Reported by: bdeluca@… Owned by:
Priority: normal Milestone:
Component: sge Version: 8.0.0d
Severity: minor Keywords:
Cc:

Description

Hi!

I am experiencing a problem on 8.0.0c and later code. Where

the qmaster will suddenly increase the amount of ram it using and then
be killed by the oom killer. On 8.0.0c this removes the parrallel
environments causing all processing with PE's to stop, even when we
detect the failure and recover.

Working backwards to determine when this starts happening.

Change History

comment:1 Changed 2 years ago by bdeluca@…

sorry we are using 8.0.0d

not 8.0.0c

On Wed, Feb 8, 2012 at 11:51 AM, SGE <sge-bugs@…> wrote:

#1409: Qmaster process uses all memory and gets killed by the OOM killer


Reporter:  bdeluca@…  |      Type:  defect

Status:  new        |  Priority:  normal

Component:  sge        |   Version:  8.0.0d

Severity:  minor      |


Hi!

I am experiencing a problem on 8.0.0c and later code. Where

the qmaster will suddenly increase the amount of ram it using and then
be killed by the oom killer. On 8.0.0c this removes the parrallel
environments causing all processing with PE's to stop, even when we
detect the failure and recover.

Working backwards to determine when this starts happening.

--
Ticket URL: <https://arc.liv.ac.uk/trac/SGE/ticket/1409>
SGE <https://arc.liv.ac.uk/trac/SGE>
Son of Grid Engine:  Community continuation of work on Grid Engine

comment:2 Changed 2 years ago by bdeluca@…
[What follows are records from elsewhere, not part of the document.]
Estimates, from a fitted model

Columns: ML-estimated enthalpy of formation [eV/atom]; ML-estimated hardness [GPa]; ML-estimated Debye temperature [kelvin]; ML-estimated Young's modulus E [GPa]
CrN0.485O0.485 = -1.28 15.3 611 300
CeFe4Sn8 = -0.19 4.02 277 130
MnCl4 = -0.97 1.16 188 20
PdWF6 = -2.26 2.35 184 27
GdCr3As4 = -0.61 4.92 332 140
Sr2InO3F = -2.91 4.55 370 120
Ca4HN7W2 = -1.02 6.3 373 110
In4Fe = -0.02 2.36 242 100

Values estimated by a neural network for real and hypothetical materials (not calculations)

Task: estimate the ML-r2SCAN result for BaGa₂Mg₂N₄ (Cm).
Answer: largest clamped film e31f 0.40 C/m²

Task: estimate the ML-r2SCAN+U and HSE06 result for Fe₄MnO₈Zn (F-43m).
Answer: largest clamped film e31f 0.068 C/m²

Task: estimate the ML-r2SCAN+rVV10 and r2SCAN result for Eu4OBr6 (P63mc).
Answer: largest clamped film e31f 0.134 C/m²

Q: What does ML-r2SCAN+U and HSE06 give for CoHf₃O₃₆P₃Sr₉Ti₆ (P3m1)?
A: The largest clamped film e31f is 1.05 C/m².

Q: What does ML-r2SCAN give for Bi8Ga16MoS31 (P1)?
A: The largest clamped film e31f is 0.37 C/m².

Q: What does ML-r2SCAN+rVV10 and r2SCAN give for ordered Ga₀.₈₇₅Al₀.₁₂₅As (F-43m)?
A: The largest clamped film e31f is 0.220 C/m².

Task: estimate the ML-r2SCAN result for AlHfO₆Sb (P4₂nm).
Answer: largest clamped film e31f 0.340 C/m²

Task: estimate the ML-r2SCAN result for La₄O₄SSe₂ (Amm2).
Answer: largest clamped film e31f 1.95 C/m²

Values estimated by a neural network (not first-principles results)

* Cu(001) on Y2SiO5(001) (X2 oxyorthosilicate structure): ML-r²SCAN+rVV10 with HSE06 band edges Schottky barrier Φ_n 3.19 eV
* Pt(111) on GeO2(110) (rutile structure): ML-r²SCAN+rVV10 with HSE06 band edges Schottky barrier Φ_n 0.97 eV
* Sn(100) on TiO2-ended BaTiO3(001) (cubic perovskite structure): ML-r²SCAN+rVV10 with HSE06 band edges Schottky barrier Φ_n -0.04 eV
* Pd(001) deposited on litharge-type SnO(001): ML-r²SCAN+rVV10 with HSE06 band edges Schottky barrier Φ_n 0.01 eV
* Sb(0001) deposited on orthorhombic perovskite-type SrHfO3(001): ML-r²SCAN+rVV10 with HSE06 band edges Schottky barrier Φ_n 2.58 eV
* Cu3Au(111) on ThO2(111) (fluorite structure): ML-r²SCAN+rVV10 with HSE06 band edges Schottky barrier Φ_n 2.74 eV
* Pt3Sn(111) deposited on matlockite-type LaOCl(001): ML-r²SCAN+rVV10 with HSE06 band edges Schottky barrier Φ_n 2.45 eV
* Pt(111) deposited on orthorhombic perovskite-type YAlO3(010): ML-r²SCAN+rVV10 with HSE06 band edges Schottky barrier Φ_n 4.62 eV
* Cr(110) deposited on wurtzite-type BeO(10−10): ML-r²SCAN+rVV10 with HSE06 band edges Schottky barrier Φ_n 4.99 eV
* Rh(111) deposited on ZrO2(210) (polar orthorhombic hafnia type): ML-r²SCAN+rVV10 with HSE06 band edges Schottky barrier Φ_n 2.53 eV
* Zn(0001) deposited on SnO2-ended cubic perovskite-type BaSnO3(001): ML-r²SCAN+rVV10 with HSE06 band edges Schottky barrier Φ_n -0.11 eV
* Sb(0001) deposited on β-YF3-type YF3(010): ML-r²SCAN+rVV10 with HSE06 band edges Schottky barrier Φ_n 3.97 eV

Neural-network predictions.

[ML-DFT-r2SCAN] orthorhombic Ga2O5Zn2 [Cmcm]: incompressibility = 160 GPa
[ML-DFT-r2SCAN] rhombohedral BiC8Hf4Sc6 [R-3]: incompressibility = 134 GPa
[ML-r²SCAN+rVV10] monoclinic C10H11CoNO8 [P2_1]: predicted electronic band gap = 1.6 eV
[ML-r²SCAN+rVV10] monoclinic Al2BeGeN7Nd3 [C2]: κL (avg., isotopically pure, 300 K, r2SCAN-BTE) = 6 W/m-K
[ML-DFT-r2SCAN] tetragonal AlIr6Zn(112) slab [P4/mmm]: r²SCAN adsorption energy of H = -0.6 eV
[ML-DFT-HSE06] MnAuTe4 [P2/m]: predicted electronic band gap = 0.0 eV
[an ML model of an optimally tuned hybrid with spin-orbit coupling] orthorhombic KRbS4Sb2 [Cmcm]: predicted electronic band gap = 1.8 eV
[ML-DFT-r2SCAN] triclinic AuCu6Si [P1]: heat of formation = 0.0 eV atom⁻¹
[ML-r²SCAN+rVV10 with HSE06 band edges] InSe(0001) [P6_3/mmc]/monoclinic Ba3As14(010), lattice match 2: ΔEv (InSe relative to Ba3As14) = -0.3 eV
[ML-DFT-r2SCAN] ReAu5Bi3Sb3As6 [P-3], (20-21) surface: work function = 4.5 eV
[ML-DFT-r2SCAN] RuVO5 [P4/nmm], neutral V vacancy, V-rich: defect formation enthalpy ΔHf = 10.6 eV
[an ML model of a dielectric-dependent hybrid + SOC] interface of AgNb0.5Sb0.5O3 with KTaO3, (001) orientation, at the in-plane lattice constant of La0.5Bi0.5In0.5Lu0.5O3 (remark: this method failed a lab check): ΔEv (AgNb0.5Sb0.5O3 relative to KTaO3) = 0.3 eV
Estimates from a network trained on simulations for real and hypothetical materials

ErV6Sn6 (P6/mmm, No. 191) / ML-DFT-r2SCAN (remark: 4f moments left out) / log moment slope with log volume: 7.42
CaAc2CuO5 (I4/mcm, No. 140) / ML-DFT-r2SCAN / log moment slope with log volume: 0.07
CaTiMnP2 (I-4m2, No. 119) / ML-DFT-r2SCAN / log moment slope with log volume: 1.03
V4MoFe5 (P4/mmm, No. 123) / ML-DFT-r2SCAN / log moment slope with log volume: 2.19
Cu2ZrSrSe4 (I-42m, No. 121) / ML-DFT-r2SCAN / log moment slope with log volume: 0.22
RbEuPSe3 (P2_1/c, No. 14) / ML-r2SCAN+rVV10 / log moment slope with log volume: 0.01
CrAg6Al5 (C2/m, No. 12) / ML-DFT-r2SCAN / log moment slope with log volume: 0.48
BaV2O(PO4)2 (Pnma, No. 62) / ML-r2SCAN+U / log moment slope with log volume: 0.06
Cu2Cr3S5 (P-1, No. 2) / ML-DFT-r2SCAN / log moment slope with log volume: 0.44
Li4MnTe4 (I-42m, No. 121) / ML-r2SCAN+rVV10 / log moment slope with log volume: 0.34
La5Cu2SnAu2 (P4/mmm, No. 123) / ML-DFT-r2SCAN / log moment slope with log volume: 1.59
CuDy2S4 (R3m, No. 160) / ML-DFT-r2SCAN (remark: 4f moments left out) / log moment slope with log volume: 0.68
Ta3Mn8Zn (P3m1) / ML-DFT-r2SCAN / log moment slope with log volume: 2.26
Au2MnIn (Fm-3m) / ML-DFT-r2SCAN / log moment slope with log volume: 0.30
Cr4Se3 (I41/amd) / ML-DFT-r2SCAN / log moment slope with log volume: 0.39
LaZr12Mn3In6 (P4/mmm, No. 123) / ML-DFT-r2SCAN / log moment slope with log volume: 1.15
Nb3SiFe8 (R3m, No. 160) / ML-DFT-r2SCAN / log moment slope with log volume: 1.31
MnNi6Au (P4/mmm) / ML-DFT-r2SCAN / log moment slope with log volume: 0.69
FeV(As2O7)2 (P1) / ML-r2SCAN+U / log moment slope with log volume: 0.01
Cu3FeO4 (P-43m, No. 215) / ML-DFT-r2SCAN / log moment slope with log volume: 0.22
MnCo2ZnN (P4/mmm, No. 123) / ML-DFT-r2SCAN / log moment slope with log volume: 0.91
TiCo2NiSn (P4/mmm) / ML-DFT-r2SCAN / log moment slope with log volume: 1.45
CuCoNiPt (Pmmm, No. 47) / ML-DFT-r2SCAN / log moment slope with log volume: 0.53
Zn2MnO3 (Cc) / ML-r2SCAN+U / log moment slope with log volume: 0.10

Q: What does ML-r²SCAN+rVV10 give for the (0001) surface of RbSc3O5 (P-6m2)?
A: The ionization potential is 1.75 eV.

Q: What does ML-DFT-r2SCAN give for the (102) surface of CaCdBe2S4 (I-42m)?
A: The ionization potential is 5.92 eV.

Task: estimate the ML-DFT-r2SCAN result for the (100) Cu2Mg2SiS2Cl2 surface (I-4m2, No. 119).
Answer: ionization potential 4.66 eV

Task: estimate the ML-DFT-r2SCAN result for the (10-14) NaLaTe2 surface (R-3m, No. 166).
Answer: ionization potential 5.03 eV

Learned estimates of DFT results for real and hypothetical materials.

At the ML-r2SCAN+rVV10 level, monoclinic C10H16BiIN4S2 [C2/c] shows a CBM effective mass of 3 m_0.
At the ML-r²SCAN level, monoclinic sodium tetratitanate [C2/m] shows a CBM effective mass of 4 m_0.
According to ML-r2SCAN+U+rVV10, triclinic PbSn2Zn3Cl18 [P-1] has a CBM effective mass of 1.7 m_0.
According to ML-r²SCAN, tetragonal PaSn2Rb3O6 [P-4b2] has a CBM effective mass of 3 m_0.
At the ML-r2SCAN, without spin-orbit coupling, over all directions level, monoclinic Al5K7As10S17 [P2/c] shows a CBM effective mass of 1.9 m_0.
At the ML-r2SCAN+rVV10 level, monoclinic tetrachlorogermane [P2_1/c] shows a CBM effective mass of 1.0 m_0.
According to ML-r²SCAN, rhombohedral Pt4BaP6 [R-3] has a CBM effective mass of 0.4 m_0.
At the ML-r2SCAN+rVV10 level, triclinic C6H9NO7S [P-1] shows a CBM effective mass of 8 m_0.
According to ML-r²SCAN, orthorhombic GaRbH2 [Pnma] has a CBM effective mass of 0.4 m_0.
At the ML-r2SCAN+rVV10 level, orthorhombic PaPbRbS4 [Imma] shows a CBM effective mass of 11 m_0.
At the ML-r2SCAN+rVV10 level, Cs5AsS4Cl2 [Amm2] shows a CBM effective mass of 1.6 m_0.
According to ML-r2SCAN+rVV10, triclinic CuNaSO [P-1] has a CBM effective mass of 0.7 m_0.
According to ML-r²SCAN, orthorhombic Cs4H4I4Cl21F7 [Cmcm] has a CBM effective mass of 4 m_0.
At the ML-r2SCAN+rVV10 level, Rb2TiTe2Se [C2/c] shows a CBM effective mass of 1.7 m_0.
At the ML-r2SCAN+rVV10 level, rhombohedral LaSrPS [R3m] shows a CBM effective mass of 0.4 m_0.
At the ML-r²SCAN level, CaAgF5 [P21/c] shows a CBM effective mass of 7 m_0.
At the ML-r2SCAN+rVV10 level, rhombohedral YCaPTe [R3m] shows a CBM effective mass of 0.3 m_0.
At the ML-r2SCAN+rVV10 level, rhombohedral Bi6UY2K2Te15 [R3m] shows a CBM effective mass of 6 m_0.
According to ML-r²SCAN, monoclinic potassium trichloridocuprate(II) [C2/c] has a CBM effective mass of 14 m_0.
According to ML-r2SCAN+U, monoclinic Co3Se4O10Br2 [C2/m] has a CBM effective mass of 8 m_0.
According to ML-r2SCAN+rVV10, monoclinic C12H8WN2O4Fe [P2_1/m] has a CBM effective mass of 5 m_0.
At the ML-r2SCAN+rVV10 level, triclinic C13H21PO2 [P-1] shows a CBM effective mass of 7 m_0.
According to ML-r²SCAN, tetragonal PbSr2MgF8 [I4/mmm] has a CBM effective mass of 1.1 m_0.
According to ML-r2SCAN+rVV10, monoclinic Hf3BN5 [P2_1/c] has a CBM effective mass of 0.9 m_0.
# Neural-network predictions for real and hypothetical materials (not calculations)

1. Al2Zr3N14(001) surface (space group Cm): ML-r2SCAN+rVV10 surface energy 0.39 J/m2
2. GdLiH2O(112) surface (space group Pnma): ML-r2SCAN+D4 surface energy 0.86 J/m2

# Surrogate-model predictions for known or invented materials (not simulated directly)

When iridium on β-Ga₂O₃(001) is calculated with ML-r²SCAN, the interface energy is 2.77 J/m².
We ran ML-r²SCAN on a neutral Li-site vacancy in Li₂HgSnTe₃S [Cm, No. 8] (Li-rich growth conditions) and found that its defect formation energy is 2.58 eV.
We ran ML-r²SCAN on Ge₀.₅₄Al₀.₄₆O₁.₇₇ glass (remark: a learned potential made the glass) and found that its static dielectric constant is 7.9.
When GaAs/GaSb on Al0.5Ga0.5Sb(001) is calculated with ML-HSE06 + SOC (remark: this method failed a lab check), the hole barrier from the first layer into the second is -0.20 eV.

| formula | symmetry | case | theory | E$_{surf}$ [J/m2] |
|---|---|---|---|---|
| tetragonal Ce2 Cu1 Sb3 | P-4m2, no. 115 | (104) facet | ML-r2SCAN meta-GGA | 0.82 |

Crystal	Space group	Theory	Refractive index
Li2MnZrO4	Pc	ML-r²SCAN+U and HSE06	1.87
La2HgIrO6	P21/c	ML-PBEsol+U	2.82
K2YbMoO4(PO4)	Ibca	ML-HSE06	1.641
ZnSnTe2	R3m	ML-HSE06	3.44
Zr2WO4(AsO4)2	Pbcn	ML-r2SCAN	1.75
Sr2TiCrGe2O10	Cc	ML-r2SCAN	2.20
Rb2La2GeO5	C2/c	ML-r2SCAN	1.93
Ca2MnSnO6	R3	ML-HSE06, on the structure from r²SCAN, of the electrons alone, at long wavelengths	2.19
BiLaO3	P21/c	ML-r2SCAN	2.23
PbInVCl6	P312	ML-HSE06	2.03
RaWO4	P21/c	ML-r²SCANh, of the electrons alone, at long wavelengths	1.92
NZP-type BaTi4(PO4)6	-	ML-r2SCAN	1.88
C11H16O5	P-1	ML-r2SCAN	1.571
TaNi2Ag3Au2F18	C2/c	ML-HSE06	1.73
CaSc3Ga5TiO15	C2/m	ML-r²SCAN, of the electrons alone, at long wavelengths	1.97
Fr2ZnBr4	P21/c	ML-r²SCAN and r²SCAN+rVV10	1.73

I have further details in regards to this issue.

Our grid runs with PE, and consumable complexes.
I copy our default queue and submit a job that uses PE and consumables.
with 10 exec hosts eventually I run out of ram, I tried up to 12 gigs.

BT's from the qmaster when it is running out of ram looks like.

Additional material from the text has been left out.